Petascale Machine Learning

Deep learning and AI benefit greatly from using very large training sets. The software to utilize them remains complex, and few companies and academic institutions currently are able to deal with such problems. This project aims to develop simple, easy-to-use, efficient tools that allow deep learning and machine learning to scale easily to training dataset that are petabytes large–without having to hire an entire IT staff.

The initial target of the work is typical CPU/GPU clusters with 2 PB of rotational storage, 144 V100 GPUs, 100 Gbit point-to-point connectivity, and datasets of up to 1 PB. Software is based on Kubernetes and PyTorch.

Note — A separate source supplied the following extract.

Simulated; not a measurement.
{"formula": "LaY3Sc4O12", "space_group": "Pm", "property": "Seebeck coefficient against doping and temperature", "of": {"carriers": "holes"}, "method": {"name": "Boltzmann equation at a constant relaxation time, on r²SCAN's bands with spin–orbit coupling", "program": "The DFT code and BoltzTraP2 26.3.1", "known_error": "In our only tests with gaps over 1 eV in r²SCAN, on three oxides and TiCoSb, whose gaps reach 2.2 eV, it fell short of all 14 measured coefficients, typically by a third."}, "notes": ["BoltzTraP2 interpolated the bands from 147 k-points that symmetry leaves distinct, and misses further points near the edges by about 1 meV.", "Each mass is that of one parabolic band with as many holes and the same conductivity or Seebeck coefficient.", "The values without an axis are for grains of all orientations side by side. In so low a symmetry the axes are the conductivity's principal ones, which are found anew at each doping and temperature.", "While one sign of carrier conducts, the coefficient depends on how the relaxation time changes with energy, and not on its length. The second set of values has scattering in proportion to the density of states, which in doped crystals missed measurements by more, nearly always falling short, and sometimes had the wrong sign.", "Doping only moves the Fermi level in the static crystal's bands, which is crude at 10²¹ per cm³. Phonon drag and polarons are left out, and whether the crystal can be so doped or so heated isn't calculated.", "The remaining notes are on the crystal's structure and ground state.", "The gap in r²SCAN is typically 20 to 30% too narrow, by our tests."], "caution": "Some of these results are doubtful; see the notes after them.", "values": {"net_doping_per_cm3": [1e+18, 1e+19, 1e+20, 1e+21], "seebeck_coefficient_microvolt_per_K": {"300 K": [618, 421, 242, 121], "600 K": [765, 566, 371, 190], "900 K": [824, 626, 428, 236]}, "seebeck_coefficient_with_scattering_by_density_of_states_microvolt_per_K": {"300 K": [507, 310, 125, -6], "600 K": [648, 450, 254, 78], "900 K": [725, 526, 329, 140]}, "seebeck_coefficient_by_axis_microvolt_per_K": {"best conducting": {"300 K": [595, 398, 215, 91], "600 K": [737, 539, 343, 166], "900 K": [799, 601, 403, 212]}, "second": {"300 K": [663, 468, 288, 149], "600 K": [800, 602, 405, 218], "900 K": [850, 652, 454, 259]}, "third": {"300 K": [665, 469, 292, 158], "600 K": [792, 594, 397, 207], "900 K": [842, 644, 446, 251]}}, "conductivity_over_relaxation_time_1e18_per_ohm_m_s": {"300 K": [0.013, 0.13, 1.1, 7.0], "600 K": [0.0058, 0.058, 0.56, 4.6], "900 K": [0.0037, 0.037, 0.37, 3.3]}, "conductivity_over_relaxation_time_by_axis_1e18_per_ohm_m_s": {"best conducting": {"300 K": [0.026, 0.25, 2.2, 11], "600 K": [0.0093, 0.093, 0.89, 6.8], "900 K": [0.0053, 0.053, 0.52, 4.5]}, "second": {"300 K": [0.0069, 0.069, 0.66, 5.5], "600 K": [0.0044, 0.044, 0.44, 4.0], "900 K": [0.0033, 0.033, 0.33, 3.1]}, "third": {"300 K": [0.0056, 0.056, 0.53, 4.6], "600 K": [0.0036, 0.036, 0.35, 3.2], "900 K": [0.0025, 0.025, 0.25, 2.4]}}, "fermi_level_below_the_valence_band_top_eV": {"300 K": [-0.12, -0.06, 0.01, 0.09], "600 K": [-0.33, -0.21, -0.09, 0.04], "900 K": [-0.57, -0.4, -0.22, -0.03]}, "conductivity_mass_in_electron_masses": {"300 K": [2.2, 2.2, 2.5, 4.0], "600 K": [4.9, 4.9, 5.0, 6.1], "900 K": [7.6, 7.6, 7.7, 8.5]}, "seebeck_mass_in_electron_masses": {"300 K": [2.6, 2.6, 2.9, 4.5], "600 K": [4.1, 4.1, 4.1, 4.4], "900 K": [4.3, 4.3, 4.3, 4.3]}, "highest_power_factor_over_relaxation_time_1e10_W_per_m_K2_s": {"300 K": 10, "600 K": 17, "900 K": 19}, "doping_at_that_power_factor_per_cm3": {"300 K": 1e+21, "600 K": 1e+21, "900 K": 1e+21}, "seebeck_coefficient_at_that_power_factor_microvolt_per_K": {"300 K": 122, "600 K": 190, "900 K": 236}, "gap_of_these_bands_eV": 4.84}, "structure": {"cell": {"a": 5.485, "b": 7.959, "c": 5.741, "beta": 90.03}, "sites": [["La", "1a", -0.0026, 0, -0.0031], ["Y", "1a", 0.4645, 0, 0.5071], ["Y", "1b", 0.5029, 0.5, 0.3874], ["Y", "1b", 0.9655, 0.5, 0.8802], ["Sc", "2c", 0.4833, 0.255, 0.9462], ["Sc", "2c", 0.9872, 0.2538, 0.4437], ["O", "1a", 0.5825, 0, 0.8931], ["O", "1a", 0.8588, 0, 0.4116], ["O", "1b", 0.115, 0.5, 0.5], ["O", "1b", 0.3539, 0.5, 0.0059], ["O", "2c", 0.1847, 0.1944, 0.7431], ["O", "2c", 0.3008, 0.1888, 0.2579], ["O", "2c", 0.6844, 0.3206, 0.645], ["O", "2c", 0.7941, 0.3178, 0.139]], "relaxed_in": "r²SCAN", "starting_structure": "a calculated one from the Materials Project"}, "ground_state": {"method": "r²SCAN", "program": "dft", "energy_above_hull_meV_per_atom": 20, "magnetic_order": "none"}, "notes_on_the_results": {"notes": ["The bands have a gap of 4.84 eV, against a gap of 4.84 eV without spin–orbit coupling. r²SCAN puts empty f bands too low and filled ones too high, so these results would be unreliable if the narrow f bands of La lay near a band edge, which this calculation doesn't tell.", "Within 0.3 eV of their top, the valence bands have maxima at Γ (one valley), at Γ (one valley, 0.09 eV lower), at a point near k = (0.19, 0, −0.12) (2 valleys, in one spin–orbit branch, 0.10 eV lower), at the zone-boundary point k = (0, 0, 0.5) (one valley, in one spin–orbit branch, 0.10 eV lower) and further off at other points. Here k is in the reciprocal axes of the conventional cell. Valleys with a barrier of under 15 meV between them count as one. Where the coupling parts the spins, a valley that is named for a point may lie beside it.", "The highest power factor is sought among the dopings of 10¹⁷ to 10²¹ per cm³ that give the coefficient the carriers' own sign, and leave the Fermi level within 0.5 eV of the gap. At 600 and 900 K it is still rising at one of those limits."]}, "run_times": {"this_property": ["r²SCAN+SOC single point with band energies, 3 runs (20 atoms, 36 k-points): from 16 s (bands at 21 k-points) to 1.7 min (bands at 52 k-points) on 16 vCPUs, summing to 3.5 min.", "BoltzTraP2, band interpolation and Boltzmann transport (20 atoms, 50 bands, 147 irreducible k-points): 19 s on 4 vCPUs (AMD EPYC).", "BoltzTraP2, band interpolation and search for valleys (20 atoms, 50 bands, 147 irreducible k-points): 5 s on 4 vCPUs (AMD EPYC).", "Together these used 57 vCPU-minutes."]}}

We achieve linear scaling of I/O performance up to the maximum aggregate bandwidth of the drives of 40 Gbytes/s on this hardware.

I’ve given a tutorial about some of the issues in large scale deep learning at IEEE BigData 2019, together with Alex Aizman.

We have been developing a number of server side and client side tools to make working with very big datasets easier:

  • WebDataset is a drop-in replacement for the PyTorch Dataset class; it permits training of PyTorch and Tensorflow models with minimal changes on very large datasets served from web servers, cloud storage, object stores, and local disk.
  • AIStore is a specialized, distributed web server, object store, and content distribution network geared towards serving very large training sets to distributed, large scale deep learning jobs
  • tarproc and tarp are simple tools for performing map-reduce style computations on large datasets

We have demonstrated linear scaling with negligible overhead for very large training jobs using these tools. Furthermore, these tools provide high speed I/O using inexpensive rotational storage.

All tools can be deployed directly onto Kubernetes clusters. For batch scheduling and deployment, we use Argo and ArgoCD.